Text provided »

★ ★ ★

Two men now came down the stairs. ‘Do you know which is the direction to the metro?’ They didn’t. They also were looking for the metro. ‘I think it’s this way,’ one of them said. We went down the tunnel, turned a corner, were confronted with other tunnels, escalators. There were the names of roads, there were numbers of platforms, but no signs for the metro. Eventually we climbed stairs to find ourselves on a tarmac pavement running beside a wall beneath an elevated highway. All four of us, now united in our contempt for whoever was responsible for la mobilità in Porta Garibaldi, decided we had better turn right. After five minutes walking in that direction we gave up, turned round and walked ten minutes in the other direction, finally discovering the so-called front of the station and the metro some twenty minutes after our train had dumped us on a gloomy platform. Garibaldi, it has to be said, was famous for being able to lead his men rapidly at night through the most arduous and uncharted terrain.

★ ★ ★

Assignment » Please list every length of time in minutes mentioned in the passage about looking for the metro at Porta Garibaldi, in order of appearance.

Material provided »

★ ★ ★

Calculated properties

Q: What does r²SCAN give for the (001) Nb$_{2}$Ni$_{7}$ surface (space group C2/m) (11.7 Å thick film)?
A: The specific surface energy is 2.6 J m-2.

Q: What does LDA give for the (100) Cd$_{2}$SSe surface (space group Pmmn) (9.7 Å thick film) (remark: doubtful: it includes the strain energy of another functional's geometry)?
A: The specific surface energy is 0.8 J m-2.

Task: estimate the Stillinger-Weber (force field) result for the (100) Cd$_{2}$ZnS$_{3}$ surface (space group Pmn2$_{1}$) (8.0 Å thick film).
Answer: specific surface energy 1.0 J m-2

Q: What does r²SCAN give for the (110) surface of Sn5Te6 (space group C2/m) (6.2 Å film)?
A: The specific surface energy is 0.2 J m-2.

Task: estimate the r²SCAN result for the (11$\bar{2}$0) Ge$_{2}$HfTiO$_{6}$ surface (space group R3m) (8.4 Å thick film).
Answer: specific surface energy 0.8 J m-2

Task: estimate the PET-OMAD-S (machine-learned potential) result for the (001) Ti$_{3}$Rh surface (space group Cmcm) (4.4 Å thick film).
Answer: specific surface energy 1.9 J m-2

Q: What does r²SCAN+rVV10 give for the (11-20) surface of Sc4ZnC2Bi (space group P-6m2) (5.0 Å film) (remark: doubtful: it includes the strain energy of another functional's geometry)?
A: The specific surface energy is 1.6 J m-2.

Q: What does r²SCAN give for the (110) Y$_{3}$RhPd$_{2}$InSn$_{2}$ surface (space group Amm2) (3.6 Å thick film)?
A: The specific surface energy is 1.2 J m-2.

Q: What does HSE12s give for the (001) NiAl$_{12}$ surface (space group Im$\bar{3}$) (11.2 Å thick film) (remark: doubtful: it includes the strain energy of another functional's geometry)?
A: The specific surface energy is 1.0 J m-2.

Q: What does PBEsol give for the (110) surface of Fe3Co2 (space group P4/mmm) (7.9 Å film)?
A: The specific surface energy is 2.7 J m-2.

Task: estimate the PBEsol result for the (110) surface of Mn2Ni4Zn3 (space group C2/m) (9.9 Å film).
Answer: specific surface energy 2.1 J m-2

Task: estimate the LDA+SOC result for the (010) UReB$_{4}$ surface (space group Cmmm) (13.9 Å thick film) (remark: doubtful: it includes the strain energy of another functional's geometry).
Answer: specific surface energy 3.2 J m-2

★ ★ ★

Response below » five minutes, ten minutes, twenty minutes